Wincanton racecourse is located in Somerset and from various parts of the course the historically beautiful natural valley known as Blackmore Vale is visible, so the track is extremely popular with visitors from all over the United Kingdom, not just for the entertaining race days but also for the sensational surroundings. After the First World War, a new racing company wanted to make horse racing more prominent in the local area so they purchased the current site and set about redeveloping the land, with the first meeting held in 1927. Wincanton is now owned by the Racecourse Holdings Trust, who acquired the lease in 1966, and they recently oversaw a £3m makeover which saw all aspects of the site modernised and improved to make the environment more accessible, enjoyable and comfortable for all involved.

Those electing to drive to Wincanton racecourse should note that the track is located one mile north of Wincanton town centre and can be found on the B3081 Shepton Mallet Road. Alternatively, the closest railway station to the course is Templecombe Station, which is frequented by services from Waterloo and Exeter, which is just four miles south of the racecourse. A courtesy bus service is regularly in operation on race days, taking customers to and from the station, meaning visitors do not need to worry about paying for taxi services.

Ticket Prices

Entry to the grandstand enclosure at Wincanton is priced at just £13, whilst access to the premier enclosure is available for £18. The most expensive general tickets at Wincanton are for the premier viewing area and prices for that section start from £23. Children under the age of 18 are allowed access to all enclosures free of charge when accompanied by a full paying adult, although some proof of age is likely to be required.

The Course

Wincanton Grandstand
Wincanton Grandstand (William / geograph.org.uk)

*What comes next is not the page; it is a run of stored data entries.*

The (001) surface plane of monoclinic Hg2P3Cl in C2/c, No. 15 (slab thickness = 15.0 Å) was studied in PBEsol, where its mean nearest-neighbor separation equals 2.382 Å, its separation of the film's two opposite outermost atomic planes equals 14.68 Å and its minimum interatomic distance equals 2.116 Å.

The (110) surface plane of tetragonal CuNiRu in I4mm, No. 107 (slab thickness = 5.5 Å) was studied in PBE, where its mean nearest-neighbor separation equals 2.500 Å, its separation of the film's two opposite outermost atomic planes equals 3.608 Å and its minimum interatomic distance equals 2.475 Å.

The (010) surface plane of monoclinic HZO in P21/m, No. 11 (slab thickness = 3.6 Å) was studied in PBEsol, where its mean nearest-neighbor separation equals 1.982 Å, its separation of the film's two opposite outermost atomic planes equals 1.919 Å and its minimum interatomic distance equals 1.979 Å.

A 2D form of rhombohedral GaTlSeTe in R3m, No. 160 (layer count 1) was studied in r2SCAN+D3(BJ), where its mean nearest-neighbor separation equals 2.657 Å, its distance between the outermost atomic planes equals 5.214 Å and its unit-cell parameter a equals 4.085 Å.

Within r2SCAN, the (001) surface plane of orthorhombic GaAu in Pnma, No. 62 (slab thickness = 12.6 Å) is found to have a mean nearest-neighbor separation of 2.609 Å, a separation of the film's two opposite outermost atomic planes of 11.56 Å and a minimum interatomic distance of 2.572 Å.

The (0001) surface of Sn3Bi2 in P-3m1 (21.0 Å film) was studied in PBE, where its mean nearest-neighbor separation equals 3.140 Å, its separation of the film's two opposite outermost atomic planes equals 16.83 Å and its minimum interatomic distance equals 3.083 Å.

A (10-10)-oriented film of tantalum hemicarbide (thickness ≈ 8 Å, V substituted for the outermost Ta) was studied in PBE, where its mean nearest-neighbor separation equals 2.115 Å, its distance between the outermost atomic planes equals 6.395 Å and its substituent–host nearest-neighbor distance in the film equals 2.017 Å.

The (11-20) surface of CaCd2As2 in P-3m1 (4.5 Å film) was studied in PBE, where its mean nearest-neighbor separation equals 2.744 Å, its separation of the film's two opposite outermost atomic planes equals 2.550 Å and its minimum interatomic distance equals 2.691 Å.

Wincanton Racecourse only hosts National Hunt race meetings, over a course that is run right-handed. Flat throughout, there are no rises or falls on the track, which measures around 1m3f in circumference. The course is broadly rectangular in shape so its bends are a lot less gentle than most others in the country. When combined with ground firmer than good, this makes Wincanton one of the sharpest racecourses around but also one of the speediest too despite those sharp turns.

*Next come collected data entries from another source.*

r²SCAN gives vanadium incorporated on the Mn sublattice (site 2 of 4) in cubic Mn₁₃Si₃ [Pm3̄m] (1 of 26 replaced) (remark: doubtful) a ΔE_sub of -0.55 eV.

optB88-vdW gives Ni incorporated on the Pd sublattice in orthorhombic Mg₅PdZn₂ [Fmmm] (1 of 4 replaced) (remark: doubtful: it includes the strain energy of another functional's geometry) a ΔE_sub of 1.54 eV.

r²SCAN gives Al incorporated on the Ga sublattice in rhombohedral Sc₂Cu₃Ga [R3̄m] (1 of 4 replaced) a ΔE_sub of -0.01 eV.

PET-MAD-S 1.6 (machine-learned potential) gives Hf incorporated on the Zr sublattice in CdI2-type ZrTe₂ (1 of 9 replaced) (remark: doubtful: it includes the strain energy of another functional's geometry) a ΔE_sub of 0.23 eV.

PET-OMat-S (machine-learned potential) gives S incorporated on the Br sublattice in monoclinic Pb₂As₃O₆Br [P2₁/m] (1 of 4 replaced) a ΔE_sub of 2.22 eV.

SOGGA gives Zn substituting for Ir in MoIr3 [P63/mmc] (1 in 18) (remark: doubtful: it includes the strain energy of another functional's geometry) a ΔE_sub of 0.85 eV.

SevenNet-0 (machine-learned potential) gives Ti substituting for Sc in YScRhNi [F-43m] (1 in 8) a ΔE_sub of 0.44 eV.

PBEsol gives Pd incorporated on the Si sublattice in K2NiF4-type Ca₂SiO₄ (1 of 5 replaced) a ΔE_sub of 8.26 eV.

On testing going there’s a real emphasis on stamina, which leads to strung-out fields and low percentages of horses completing the race. This is particularly true on the hurdles course where races tend to be well-run regardless of conditions, resulting in some exhausted horses later on. Setting the right pace is the key thing to get right on the chase course too but jockeys must also deal with nine stiff fences including one water jump. The final three obstacles are situated in very close proximity prior to a short run-in, making it difficult to come from behind late on.

A True Speed Course

There’s no racing at Wincanton during the summer months but it’s a place no stranger to firm conditions. On occasions, things have been so firm that the racecourse has had to cancel meetings because it would have been too dangerous. Such instances should become less frequent now that the on-site watering system has been upgraded but nevertheless, Wincanton will remain a place where horses sometimes have the opportunity to clock a very fast time indeed.

When the going is good, or firmer, horses can truly fly over the hurdles and fences here. Recent examples include Cliffs of Dover who posted a rapid time of 3m 22.9s in a 1m 7f 56y Handicap Hurdle and Ulck Du Lin who comfortably won a two mile Handicap Chase after reaching the line in 3m 40.3s. Such well-run races mean that hold-up tactics very rarely pay off when the going is fast at Wincanton.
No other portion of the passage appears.